The televangelist Robert Schuller composed a sentence I’ve never forgotten:
What would you do today if you knew you would not fail?
But something about that always bugged me.
I couldn’t put my finger on why it did until today, after watching the leaked first episode of Counterpart from Starz.
Maybe it’s just me, but Schuller’s sentence encompasses just two things: Doing something or getting something. Maybe many people would just think about the getting of something: Having the winning lottery numbers, for example.
It wasn’t until today, after Counterpart, that I realized Schuller’s sentence bugged me because there’s a second sentence that needs to be asked afterwards.
That sentence is this:
Who would you be tomorrow and for the rest of your days if you didn’t fail today?
The best — goddam, it’s the very best — example of not failing that changes you for the rest of your life comes from Back to the Future.
That moment not only changes George’s life, it changes George.

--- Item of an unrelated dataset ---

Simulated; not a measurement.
{"formula": "SrPd2Au4", "space_group": "I4/mmm", "property": "plasma frequency and Fermi velocity", "method": {"name": "r²SCAN", "program": "The DFT code and BoltzTraP2 26.3.1", "known_error": "In our tests on 28 metals, its plasma frequencies missed the measured ones by 13% in the median and were mostly too high, most of all in the magnets Fe and FeSn, at 1.7 and 2.6 times the measured."}, "notes": ["BoltzTraP2 interpolated the bands from 405 irreducible k-points. The sums over the Fermi surface are at 300 K, without spin–orbit coupling. The plasma frequency is Drude's, unscreened. All electrons are taken to have one mean free path λ, which isn't calculated. Correlations that make electrons heavier are left out."], "structure": {"cell": {"a": 7.03, "c": 5.431}, "sites": [["Sr", "2a", 0, 0, 0], ["Pd", "4d", 0, 0.5, 0.25], ["Au", "8h", 0.3024, 0.3024, 0]], "relaxed_in": "r²SCAN", "starting_structure": "a calculated one from the Alexandria database"}, "values": {"plasma_frequency_eV": 3.85, "rms_fermi_velocity_1e5_m_per_s": 5.68, "resistivity_times_mean_free_path_1e-16_ohm_m2": 20.6, "lowest_plasma_frequency_eV": 3.09, "highest_plasma_frequency_eV": 4.18, "resistivity_times_mean_free_path_along_best_axis_1e-16_ohm_m2": 17.6, "resistivity_times_mean_free_path_along_worst_axis_1e-16_ohm_m2": 31.5}, "ground_state": {"method": "r²SCAN", "program": "dft", "energy_above_hull_meV_per_atom": 20, "magnetic_order": "none"}, "notes_on_the_results": {"notes": ["The plasma frequency is 4.18 eV in the ab plane and 3.09 along c, with a root mean square of 3.85. On their own k-mesh, these sums have 0.34 states per eV and atom at the Fermi level.", "The resistivity times λ is 17.6 × 10⁻¹⁶ Ω m² in the ab plane and 31.5 along c, with a harmonic mean of 20.6."]}, "run_times": {"this_property": ["r²SCAN single point with band energies, 2 runs (7 atoms, 7×7×7 k-mesh): 15 s (bands at 75 k-points) and 23 s (bands at 150 k-points) on 4 vCPUs (AMD EPYC).", "r²SCAN single point with band energies, 3 runs (7 atoms, 7×7×7 k-mesh): from 11 s to 16 s (both of those: bands at 320 k-points) on 16 vCPUs (AMD EPYC), summing to 41 s.", "BoltzTraP2, band interpolation and Boltzmann transport, 3 runs (7 atoms, 4 bands): from 7 s (405 irreducible k-points) to 9 s (75 irreducible k-points) on 4 vCPUs (AMD EPYC), summing to 24 s.", "Together these used 15 vCPU-minutes."]}}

And a changed George has a very different life than the George we see as his original — or alternate — destiny at the start of the movie.
This contrast is what Counterpart raises:
What if there was another you?
The thing is, there can always be “another you,” depending on what we do.
Counterpart raises this issue with an unsettling glimpse of a man meeting his — ahem — counterpart from another world. And that counterpart is vastly different from him. It’s as if the original George from Back to the Future ran into the George who punched-out Biff.
And now that I’m thinking about this, I realize why the movie Quest for Love holds so much appeal for me too. It’s another story of a man and his counterpart. In that movie, we only know of the counterpart from the reputation he’s left behind.
And thinking some more, this is a side-angle of the brilliant movie, Run Lola Run. Lola’s actions impinge of the future lives of those she happens to run into.
Who are we? Are we the person we are right now or should we have been someone else based on some obscure action taken — or not taken — in our past?
I hope these questions raised by Counterpart will be a central part of the series and not something just swept aside.
Even for viewers not of a philosophical bent, the leaked first episode is weird enough to grab them and keep them. But there’s more to it — or can be more to it — than that. And I hope there will be.